One of the biggest factors for coins doing well is the fact that many of them are made with precious metals. Gold and silver are primary metals that many coins were made of for years. With the prices of gold and silver rising over the last few years it has also brought up the prices of rare coins. Silver quarters that were worth $1-$1.50 each are now worth around $3 each just based on their silver content. Common silver dimes, quarters, halves, and dollars have all experienced price increases because of silver being worth more.
Equally, gold coins have done very well. A typical $20 gold coin that was $300-$350 in the late 1990s is now $1,100-$1,450. But the metal content is not the only rise that common gold coins are experiencing.
Let’s look at a $20 Saint Gaudens as an example. Years ago a nice uncirculated coin (MS-63) would typically bring about $75 over the price of spot. Today that same coin trades at $250-$400 over the price of spot. Not only is the gold worth more, but the premiums are up as well.
Rare date dollars are a good area to look at for price corrections. I will use the example of an 1879-CC Morgan dollar in MS-63. At the peak of the market this coin was worth $6,500-$7,000. Today it is worth $5,000-$5,500, but if you look back just a few years further it was only worth about $3,000. Yes the price has corrected, but is still worth much more than it was about seven years ago, and today the market is holding firm.

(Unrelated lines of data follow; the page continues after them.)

- SnS2, nanosheet: r2SCAN+D3(BJ) electron affinity 5.13 eV
- Bi2Te3, sheet, two layers, turned 180°, Te over Te: r2SCAN+D3(BJ) electron affinity 4.22 eV
- PtSe2, nanosheet, 2L, θ = 180°, Se aligned over a deeper Se atom: HSEsol (remark: doubtful) electron affinity 4.50 eV
- InS, nanosheet, bilayer, one layer rotated by 180°, S directly above In: vdW-DF-cx electron affinity 4.57 eV
- GeC, sheet, two layers, turned 180°, C over a hollow: PBEsol electron affinity 3.56 eV
- WSSe, sheet, two layers, parallel, S over Se: LAK (remark: doubtful) electron affinity 3.18 eV
- WS2, sheet, two layers, turned 180°, S over a hollow: PBEsol electron affinity 3.92 eV
- GeBi2Te4, nanosheet, 2L, θ = 180°, Te aligned over a deeper Te atom: PBE (remark: doubtful) electron affinity 3.87 eV
- InGaSSe, nanosheet, parallel bilayer, S-on-Se stacking: PBE+D3(BJ) (remark: doubtful) electron affinity 4.01 eV
- WSTe, nanosheet: HSE06 (remark: doubtful) electron affinity 2.87 eV
- Bi2SeTe2, sheet: r2SCAN (remark: doubtful) electron affinity 4.72 eV
- InSe, nanosheet, bilayer, one layer rotated by 180°, Se directly above In: PBE+D3 electron affinity 4.55 eV
- InGaSe2, nanosheet, bilayer, parallel stacking, Se above a hollow site: HSE06 (remark: doubtful) electron affinity 4.37 eV
- BiSbSe2Te, nanosheet, 180°-twisted bilayer, Se-on-Se stacking: rVV10 electron affinity 5.03 eV
- GaSe, nanosheet, parallel bilayer, Se-on-Se stacking: rev-vdW-DF2 electron affinity 4.27 eV
- InGaTe2, sheet, two layers, parallel, Te over Te: SCAN (remark: doubtful) electron affinity 4.21 eV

Prices of rare coins are good news in our economy today. With those looking for extra cash, selling coins or a coin collection is a great option. The coins are generally worth more today than they were 5-10 years ago, and that is a great thing for those who need cash. Many collectors that were buying coins over the last 20 years are now able to cash them in for hefty profits. The proverbial “rainy day” saving of rare coins is paying off.
Just as interesting is the fact that many are actively seeking rare coins as a way to store value. Over the last 20 years many collected out of excess, but today are buying coins as a way to preserve value. Demand for rare coins remains very strong.
The market today is experiencing a nice balance. Which way the pendulum will swing from here is yet to be seen, but for right now it is a great time for buying or selling.
• Allen Rowe is the owner of Northern Nevada Coin in Carson City.